Things are precisely the same with Iraq…

Iraqis have similar perceptions about which course works for them, reliance on the inadequate U.S. presence or on their own sect and settling matters themselves.

Joe Galloway’s empathy for the battlefield grunt impels him to much of his opposition to our Iraq engagement, in my opinion excessively negatively. Still, his core point about “Time to Fix What's Broken,” is completely on target, if we care about morality of either tactics or strategy, not to mention winning and survival.

In this dangerous world, Americans must be willing to pay for an Army, and they must be willing to send their sons and daughters to serve in that Army.
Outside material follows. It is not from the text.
17.270", "H -2.058 3.840 7.613", "H -4.098 3.837 6.443", "H -4.095 7.688 6.444", "H -2.058 7.689 7.617", "H -5.907 3.838 7.614", "H 3.602 7.690 6.445", "H -0.246 3.837 6.445", "H 1.794 3.838 7.615", "H 1.790 7.686 7.611", "H -0.251 7.690 6.443", "Si 0.012 7.687 18.632", "Si 0.012 9.612 19.993", "Si 1.936 5.761 21.355", "Si 1.936 7.686 22.716", "Si -3.835 7.687 24.077", "Si -3.837 9.611 25.440", "Si -1.905 5.753 26.802", "Si -1.906 7.674 28.161", "Si 0.025 3.839 29.535", "Si -3.837 3.838 18.631", "Si -3.837 5.762 19.992", "Si -1.913 1.912 21.355", "Si -1.912 3.837 22.716", "Si -3.839 11.535 24.077", "Si 0.008 1.911 25.437", "Si -1.915 9.607 26.804", "Si -5.757 3.843 28.152", "Si 0.013 7.685 29.534", "Si -3.838 7.687 18.631", "Si -3.838 9.612 19.993", "Si -1.913 5.763 21.355", "Si -1.911 7.688 22.716", "Si 0.014 3.836 24.077", "Si 0.017 5.759 25.440", "Si -5.761 5.762 26.787", "Si -5.765 7.680 28.152", "Si -3.847 3.832 29.533", "Si -3.838 11.537 18.631", "Si 0.012 1.913 19.992", "Si -1.912 9.613 21.354", "Si -5.763 3.839 22.715", "Si 0.012 7.687 24.080", "Si 0.009 9.614 25.440", "Si 1.941 5.766 26.805", "Si 1.933 7.698 28.162", "Si -3.841 7.656 29.504", "Si 0.011 3.838 18.631", "Si 0.012 5.762 19.993", "Si -5.762 5.762 21.353", "Si -5.761 7.685 22.716", "Si -3.839 3.838 24.076", "Si -3.831 5.762 25.437", "Si -1.918 1.919 26.802", "Si -1.911 3.836 28.179", "Si -7.681 3.870 29.505", "Si 0.018 5.760 30.901", "Si -5.756 5.758 32.324", "Si -5.663 7.768 33.610", "Si -3.945 3.644 34.983", "Si -4.570 5.624 36.201", "Si 0.008 9.609 30.900", "Si 1.999 5.787 32.190", "Si 1.994 7.679 33.572", "Si -3.802 7.650 35.080", "Ga -3.836 9.620 36.623", "Si -3.852 5.748 30.907", "Si -1.905 1.919 32.258", "Si -1.920 3.836 33.629", "Si 3.834 7.722 35.076", "Si 0.684 2.082 36.200", "Si -3.834 9.613 30.793", "Si -1.922 5.752 32.256", "Si -1.967 7.690 33.570", "Si 0.113 4.041 34.924", "Si -0.343 6.002 36.353", "Si 0.031 1.926 30.914", "Si -1.970 9.587 32.193", "Si -5.844 3.752 33.621", "Si 0.013 7.686 34.786", "Si 0.386 9.354 36.367", "Ti -2.752 6.851 37.655", "Ti -5.763 5.782 38.744", "Si 1.616 6.038 37.749", "Si -0.055 3.375 38.107", "Si -2.548 2.436 38.923", "Si -1.265 5.313 38.927", "Ti -4.792 2.906 40.032", "Ti -3.838 9.635 41.191", "Si -0.353 2.058 40.113", "Si 2.262 7.434 40.057", "Si -0.569 6.512 41.268", "Si 0.593 8.920 41.269", "Ti -2.873 6.767 42.420", "Si 1.613 6.047 42.443", "Si 0.323 3.587 42.433", "Ti -1.081 0.873 37.669", "Ti 0.020 7.723 38.817", "Si -3.750 4.372 38.086", "Si -1.596 9.377 37.750", "Si -4.541 8.214 38.901", "Si -3.141 11.055 38.907", "Ti 0.973 4.830 40.045", "Ti -1.912 3.866 41.198", "Si -2.238 7.994 40.043", "Si -3.474 5.665 40.111", "Si -6.340 4.552 41.257", "Si -5.185 7.022 41.258", "Ti -0.952 0.961 42.423", "Si -4.146 4.141 42.432", "Si -1.591 9.380 42.440", "Ti -1.891 3.833 36.452", "Ti -5.762 5.787 43.598", "Si -2.522 2.620 43.608", "Si -1.302 5.109 43.608", "Ti -4.797 2.905 44.785", "Ti -3.837 9.637 45.982", "Si -0.325 2.212 44.798", "Si 2.271 7.434 44.806", "Si -0.604 6.461 45.991", "Si 0.630 8.965 45.992", "Ti -2.873 6.746 47.175", "Ti -5.761 5.787 48.352", "Si 1.599 6.069 47.182", "Si 0.353 3.578 47.177", "Si -2.526 2.637 48.361", "Si -1.296 5.087 48.361", "Ti -4.799 2.899 49.554", "Ti -3.835 9.635 50.734", "Si -0.326 2.191 49.562", "Si 2.277 7.451 49.562", "Si -0.603 6.476 50.766", "Si 0.631 8.943 50.767", "Ti -2.873 6.745 51.897", "Ti -5.760 5.783 53.086", "Si 1.596 6.060 51.897", "Si 0.357 3.582 51.898", "Si -2.529 2.619 53.086", "Si -1.290 5.097 53.085", "Ti 0.012 7.716 43.601", "Si -4.450 8.394 43.615", "Si -3.225 10.880 43.615", "Ti 0.973 4.819 44.787", "Ti -1.912 3.863 45.985", "Si -2.246 7.992 44.805", "Si -3.499 5.512 44.797", "Si -6.380 4.539 45.988", "Si -5.142 7.035 45.987", "Ti -0.950 0.977 47.176", "Ti 0.013 7.711 48.351", "Si -4.176 4.146 47.178", "Si -1.573 9.353 47.181", "Si -4.449 8.407 48.362", "Si -3.223 10.865 48.362", "Ti 0.977 4.821 49.554", "Ti -1.911 3.861 50.735", "Si -2.250 7.968 49.562", "Si -3.496 5.530 49.561", "Si -6.376 4.556 50.769", "Si -5.145 7.013 50.770", "Ti -0.948 0.971 51.897", "Ti 0.014 7.708 53.086", "Si -4.179 4.135 51.897", "Si -1.568 9.356 51.898", "Si -4.454 8.393 53.086", "Si -3.215 10.872 53.085"]}, "notes_on_the_results": {"warnings": ["In r²SCAN a site about halfway to the interior of Si differs from the like site there by −0.20 eV, so that reference depends on its depth or its neighbours."]}, "run_times": ["r²SCAN relaxation in our DFT code, 24 runs (205 atoms): 275 to 733 s each on 16 vCPUs (AMD EPYC, Intel Xeon).", "search of the dopant's sites with the learned potential PET-MAD (205 atoms): 1,305 s on 16 vCPUs (AMD EPYC).", "r²SCAN single point in our DFT code, 22 runs (205 atoms): 86 to 611 s each on 16 vCPUs (AMD EPYC).", "run in our DFT code that needed a larger machine, 3 runs (205 atoms): 548 to 659 s each on 16 vCPUs (AMD EPYC).", "r²SCAN single point in our DFT code (205 atoms): 1,482 s on 32 vCPUs (AMD EPYC).", "r²SCAN single point in our DFT code, 6 runs (205 to 410 atoms): 261 to 638 s each on 32 vCPUs (AMD EPYC).", "HSE06 single point in our DFT code, 12 runs (205 atoms): 177 to 557 s each on 32 vCPUs (AMD EPYC).", "HSE06 single point in our DFT code, 3 runs (205 atoms): 5,445 to 10,749 s each on 60 vCPUs (AMD EPYC).", "r²SCAN relaxation in our DFT code, 4 runs (410 atoms): 266 to 418 s each on 32 vCPUs (AMD EPYC).", "r²SCAN band edges of a bulk crystal in our DFT code, 2 runs (2 atoms): 5 s each on 16 vCPUs (AMD EPYC).", "HSE06 band edges of a bulk crystal in our DFT code (2 atoms): 7 s on 16 vCPUs (AMD EPYC)."]}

Nations that are unwilling to defend themselves and are governed by an elite that's unwilling to send its own children to be part of that defense, are doomed.

The Bush administration says we're embarked on what it defines as a long war - 40 or 50 or 60 years of struggle with the forces of Islamic fundamentalism - and if that's true, then it's long past time to begin making some sacrifices at home to prepare to fight and win that war.

Mr. Gates can begin his brief tour as secretary of defense by jacking up the most recent Quadrennial Defense Review, the Pentagon's 20-year look at the future and what will be funded in our defense budgets, and re-ordering its priorities. He must make the hard decisions that Mr. Rumsfeld promised to make but never did.

We cannot have business as usual in the Pentagon. We cannot continue to fund huge aircraft and ship purchases for the Air Force and Navy while starving the Army and Marines who are bearing the brunt of the fighting and dying in this brave new world of ours. Boots on the ground are not as glamorous - or as lucrative to defense contractors - as the high technology so beloved by Mr. Rumsfeld. But in places such as Iraq and Afghanistan, there is still no substitute for them.

My old friend Col. (ret.) T. R. Fehrenbach wrote in his landmark history of the Korean War that a nation that wants to hold the barbarians at bay must be willing to put its sons on the ground, in the mud and the blood. It also must be willing to pay the price for an Army and a Marine Corps that's fully manned, well trained, and equipped and supported with everything it needs.

Without that, this brave new century and millennium that were celebrated as America's will swiftly become someone's else's, and we will become no more than a footnote in history - a nation whose days of glory and power numbered only half a century or so.